" With Bibles everywhere, we can lose the sense that Scripture readings are precious words dripped from God's mouth. Jewish rabbis used to put a drop of honey on the holy books held by young Jewish students to remind them of how sweet the word of God is, like honey on our lips. Muslim friends wash their hands before they touch the Koran. There is something to be said for remembering how precious the Story is. As you read the gospel aloud this year (in morning prayer, before a meal), consider standing on your feet and recognizing that this is not just someone reading a newspaper headline or a poem; this is God's word, speaking directly to us. Another practice might be to sing an Alleluia chorus before and after you read aloud a passage of the gospel. (Alleluia is the Latin version of the Greek word allelouia, an expression of praise and joy that, in turn, comes from the Hebrew Hallelujah for "praise the Lord".) Maybe even consider putting a drop of honey on your children's Bible as you read to them."
Common Prayer: A Liturgy For Ordinary Radicals, p. 68
How does your time reading scripture differ from your time reading other literature? I used to go about it very much the same, sitting in the same chair as I read my fiction novels and magazines, opening it up in the very same way and just plodding through, reading every word with interest, but not really recognizing it, in practice, as anything different than anything else I read.
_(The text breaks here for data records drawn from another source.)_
rev-vdW-DF2 predicts that a neutral H vacancy in H2NiO2 [P-3m1] (under +0.75% of biaxial strain in the (0001) plane, 45-atom cell) has a net spin magnetisation per cell of 17 Bohr magnetons and a highest spin magnetic moment among all atomic sites of 1.565 Bohr magnetons.

rev-vdW-DF2 gives a two-dimensional (2D) nanosheet of BAs [P6<sub>3</sub>/mmc] (2 layers) an energy of cleavage of 0.32 J/m².

PBE gives the (010) surface of LuSc2N3 [Immm] (6.9 Å film) a surface energy per unit area of 1.16 J/m².

PBEsol gives HfSnO<sub>4</sub> [Cmmm] a unit-cell parameter a of 6.774 angstrom, a cell parameter along the b axis of 6.825 angstrom, a c of 3.195 angstrom, a mass density of 8.122 g cm⁻³, a ⟨d<sub>NN</sub>⟩ of 2.073 angstrom and a shortest interatomic distance d<sub>min</sub> of 2.068 angstrom.

LDA gives Li<sub>2</sub>N<sub>2</sub>S<sub>5</sub>O [C2] a theoretical bandgap energy of 0.00 eV.

r2SCAN gives the (10-10) face of Zr<sub>2</sub>AlN MAX phase (8.5 Å film) a density of electronic states g(E) within roughly 0.2 eV on either side of the Fermi level of 0.674 states/eV per atom.

PBEsol gives ordered HfSn<sub>0.25</sub>Ge<sub>0.25</sub>Si<sub>0.5</sub>O<sub>4</sub> [P-4m2] a mixing energy relative to Hf<sub>2</sub>SnSiO<sub>8</sub> and Hf<sub>2</sub>GeSiO<sub>8</sub> in the I-4m2 structure of 2.742 meV atom⁻¹.

PBEsol gives the (010) surface of ThReB4 [Cmmm] (9.5 Å film) a theoretical bandgap energy of 0.00 eV.

LDA gives a two-dimensional (2D) nanosheet of VSSe [P6<sub>3</sub>mc] (3 layers) an energy of cleavage of 0.40 J/m².

optB86b-vdW predicts that a neutral vacant silicon site (VSi) (4-fold site) in ordered Ge<sub>0.5</sub>Si<sub>2.5</sub>N<sub>4</sub> [R-3m] (28-atom cell) has a net spin magnetisation per cell of 0.002 Bohr magnetons and a highest spin magnetic moment among all atomic sites of 0.001 Bohr magnetons.

r2SCAN+rVV10 predicts that CaC2-type GdC<sub>2</sub> (remark: not the ground state) has a density of electronic states g(E) within roughly 0.2 eV on either side of the Fermi level of 0.264 states/eV per atom, a ⟨v<sub>F</sub>⟩ of 8.681 10⁵ m/s, a spin polarization near the Fermi level of -9.84 % and a highest spin magnetic moment among all atomic sites of 6.758 Bohr magnetons.

AM05 gives CoNiBr<sub>4</sub> [C2/m] a net magnetic moment μ of 0.83 μ_B/atom.

PBEsol gives the (010) face of Ta<sub>2</sub>O<sub>5</sub> [Pmmn] (6.5 Å film) an electron affinity χ of 3.77 eV. Experimentally, Ta2O5 (phase not stated) has an electron affinity of 3.2 eV.

PBE+rVV10L predicts that fcc Cu has a density of electronic states g(E) within roughly 0.4 eV on either side of the Fermi level of 0.303 states/eV per atom.

PBE predicts that a neutral vacant germanium site (VGe) (site 10 of 15) in ordered Ge<sub>0.9375</sub>Si<sub>0.0625</sub> [P3m1] (48-atom cell) has an average outward relaxation of the first-neighbor shell around the defect of -0.363 angstrom and a maximum host-atom displacement of 0.376 angstrom.

PBE predicts that BaYCu2O5 [P4/mmm] has a unit-cell parameter a of 3.892 angstrom and a c of 7.563 angstrom.

PBEsol predicts that Hg<sub>4</sub>Zn<sub>2</sub>SeS<sub>2</sub>Te<sub>3</sub> [Pm] has a mean separation ⟨d⟩ between selenium and its 4 closest neighbors of 2.613 angstrom and a mean separation ⟨d⟩ between sulfur and its 4 closest neighbors of 2.515 angstrom.

revTPSS gives AgLiCl<sub>2</sub> [R-3m] a theoretical bandgap energy of 2.56 eV.

PBE0@PBE predicts that the (110) surface of zinc-blende GaP [F-43m] (13.5 Å film) has an electron affinity χ of 3.84 eV. Experiment gives the (110) surface of GaP (F-43m) an electron affinity of 3.45 eV (single crystal, (110) face, cleaved surface, approximate preliminary value, photoemission).

r2SCAN predicts that a neutral vacant cobalt site (VCo) (4-fold site) in Hf<sub>4</sub>Co<sub>7</sub>Ge<sub>6</sub> [Im-3m] (34-atom cell) has a density of electronic states g(E) within roughly 0.4 eV on either side of the Fermi level of 0.481 states/eV per atom.

LDA gives the (110) face of B2 NiAl (14.2 Å film) a workfunction of 4.87 eV. In the lab, it shows a work function of 4.8 eV (single crystal, (110) face).

AM05 gives the (101) face of KFe<sub>2</sub>As<sub>2</sub> [I4/mmm] (3.6 Å film) a net magnetic moment μ of 0.87 μ_B/atom.

PBEsol predicts that a neutral Br vacancy in KSn2AsBr2 [P-6m2] (24-atom cell, from the pure elements) (remark: doubtful) has a defect formation energy of 2.27 eV.

PBEsol predicts that Au6AsPS6 [R3] has a total (electronic + ionic) dielectric constant of 12.2.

I have personally made it a practice to light incense and or/a candle before reading Scripture. And many times (this is more frequent when my children are not home) I will start off in preparing my heart by practicing 15-20 minutes of meditation. It helps clear my thoughts and open my heart to God. Sometimes, especially if I don't have the time or the privacy for silent meditation I will say the Jesus prayer, " Lord Jesus, Son of God, have mercy on me, a sinner.", repeatedly. When I let my mind and heart dwell on these precious words, pregnant with truth, it really helps me open up to the Scriptures with a renewed sense of expectancy and eagerness. Sometimes I'll say the Lord's Prayer or sing a hymn (that's definitely something I do when nobody is around...nobody needs to hear me sing!).
I definitely have found that prayer, meditation, a hymn sung, are all great ways in helping one clear the mind from distractions and start to focus on the truths of God, opening oneself to experiencing God's presence in more and more ways, and opening the gate that leads the heart to more insights and truths in God through the whispers of the Spirit to the soul, an occurrence that is a blessing one receives from reading Scripture. God does not deny the seeking heart, He always answers when we call. But I've found that it is especially helpful to fine tune the ears of my heart to hear those answers, and I've learned to do it through the ways mentioned. Such ways also show a distinction between reading Scripture and reading other non-sacred texts.
Do you have any way that you've made your Scripture time different and unique from the time you read other things? Are there ways that help you define that time as sacred? As a time being alone with God and receiving the spiritual manna all of our souls hunger for? If so...please share!